*Action item*
List every type of grind named in the text below about making a fixed blade knife.

*Text under study*
March 4, 2019

Not Tenkara - Making a Fixed Blade Knife (my first try)

I've always loved knives. Folders, fixed blade, full tang, rat tail tang, flat grind, saber grind, scandi grind, whatever. I love knives. It probable stems from the fact that my mother would never let me use knives, even in scouts. I think she was scared of them. Any knife I received she took away (interestingly enough, she never took my guns away).

My favorite knives are fixed blade, or what my grandpa used to call a "sheath knife".  Grandpa made his own hunting knives, and I have the last one he made.

Grandpa's last knife, with sheath. 

My favorite style of fixed blade is the "bushcraft" knife. It is usually made from high carbon steel, with a scandi grind, and made to take a beating. Bushcraft knives are usually not as long or large as "survival" knives. They are elegant and simple in design with understated curves. I think a well done bushcraft knife is a functional work of art.

In my life of various outdoor pursuits, if I like doing something I usually end up trying to make my own gear. In the 70's (when I was in my teens) I was into archery, so I made my own 70 lb recurve bow. It took me about 6 months. I also made my own bow strings and arrows. I learned to tie flies in the early 70's as well, but I didn't start making my own graphite fly rods until the mid 90's.

*Available data*
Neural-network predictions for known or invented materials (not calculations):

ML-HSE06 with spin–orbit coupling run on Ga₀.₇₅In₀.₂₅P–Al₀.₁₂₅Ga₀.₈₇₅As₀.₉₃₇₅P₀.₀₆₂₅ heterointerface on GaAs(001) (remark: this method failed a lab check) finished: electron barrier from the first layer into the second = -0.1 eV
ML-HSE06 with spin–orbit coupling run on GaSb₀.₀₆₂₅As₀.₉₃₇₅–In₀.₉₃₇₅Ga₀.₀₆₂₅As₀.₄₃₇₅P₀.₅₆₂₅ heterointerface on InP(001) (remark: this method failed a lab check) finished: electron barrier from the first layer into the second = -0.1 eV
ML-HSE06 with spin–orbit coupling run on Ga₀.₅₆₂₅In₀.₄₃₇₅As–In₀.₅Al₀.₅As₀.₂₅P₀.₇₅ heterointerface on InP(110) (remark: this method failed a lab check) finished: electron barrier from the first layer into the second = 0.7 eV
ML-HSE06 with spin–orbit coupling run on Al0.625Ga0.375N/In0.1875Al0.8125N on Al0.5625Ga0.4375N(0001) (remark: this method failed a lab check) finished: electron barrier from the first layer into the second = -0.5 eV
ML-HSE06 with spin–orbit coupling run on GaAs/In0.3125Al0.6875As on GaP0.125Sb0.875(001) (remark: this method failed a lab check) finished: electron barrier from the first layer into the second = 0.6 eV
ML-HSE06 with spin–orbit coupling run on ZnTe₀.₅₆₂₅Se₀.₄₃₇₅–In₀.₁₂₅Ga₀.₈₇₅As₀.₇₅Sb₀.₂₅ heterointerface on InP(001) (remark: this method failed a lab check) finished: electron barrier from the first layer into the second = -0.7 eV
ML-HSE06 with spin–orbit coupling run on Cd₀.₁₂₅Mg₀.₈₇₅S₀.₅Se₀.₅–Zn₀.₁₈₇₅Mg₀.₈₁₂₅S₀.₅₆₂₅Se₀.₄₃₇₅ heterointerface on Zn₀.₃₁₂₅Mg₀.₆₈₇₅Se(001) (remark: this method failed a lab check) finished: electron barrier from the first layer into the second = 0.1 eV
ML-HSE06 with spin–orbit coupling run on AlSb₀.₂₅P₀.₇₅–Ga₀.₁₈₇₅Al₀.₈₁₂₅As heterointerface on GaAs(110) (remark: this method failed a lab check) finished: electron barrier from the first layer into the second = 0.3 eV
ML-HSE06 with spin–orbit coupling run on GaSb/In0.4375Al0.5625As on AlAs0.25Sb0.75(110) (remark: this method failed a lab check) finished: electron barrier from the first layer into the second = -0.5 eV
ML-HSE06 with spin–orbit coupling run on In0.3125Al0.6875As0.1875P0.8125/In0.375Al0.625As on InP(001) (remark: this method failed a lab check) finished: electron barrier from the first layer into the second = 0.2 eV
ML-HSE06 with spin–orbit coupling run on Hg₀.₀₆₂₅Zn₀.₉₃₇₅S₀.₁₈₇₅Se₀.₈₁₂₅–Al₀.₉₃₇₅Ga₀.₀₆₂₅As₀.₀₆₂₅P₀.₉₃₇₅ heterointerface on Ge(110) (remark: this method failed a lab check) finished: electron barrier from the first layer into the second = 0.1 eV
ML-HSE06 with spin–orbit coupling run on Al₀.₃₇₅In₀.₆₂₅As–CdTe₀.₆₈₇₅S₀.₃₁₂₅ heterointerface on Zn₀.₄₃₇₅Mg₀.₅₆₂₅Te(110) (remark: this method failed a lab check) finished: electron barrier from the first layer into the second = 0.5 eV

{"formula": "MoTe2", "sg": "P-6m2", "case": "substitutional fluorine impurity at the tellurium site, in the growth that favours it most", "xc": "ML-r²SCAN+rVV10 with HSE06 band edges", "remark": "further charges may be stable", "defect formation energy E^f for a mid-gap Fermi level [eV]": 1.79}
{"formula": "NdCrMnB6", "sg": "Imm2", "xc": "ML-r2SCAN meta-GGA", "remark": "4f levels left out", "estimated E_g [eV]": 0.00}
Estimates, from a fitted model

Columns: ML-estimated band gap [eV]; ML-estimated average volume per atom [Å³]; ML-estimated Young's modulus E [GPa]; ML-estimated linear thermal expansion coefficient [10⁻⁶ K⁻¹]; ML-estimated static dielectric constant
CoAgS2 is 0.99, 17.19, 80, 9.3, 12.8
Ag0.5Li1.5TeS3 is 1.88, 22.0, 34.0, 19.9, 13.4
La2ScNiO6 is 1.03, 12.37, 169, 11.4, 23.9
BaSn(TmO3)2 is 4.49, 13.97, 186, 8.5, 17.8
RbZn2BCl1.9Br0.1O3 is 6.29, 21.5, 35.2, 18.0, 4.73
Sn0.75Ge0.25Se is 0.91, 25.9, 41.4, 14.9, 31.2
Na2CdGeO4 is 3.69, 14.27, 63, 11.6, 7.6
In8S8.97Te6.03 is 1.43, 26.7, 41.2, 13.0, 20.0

*Solution to this problem*
Flat grind, saber grind, scandi grind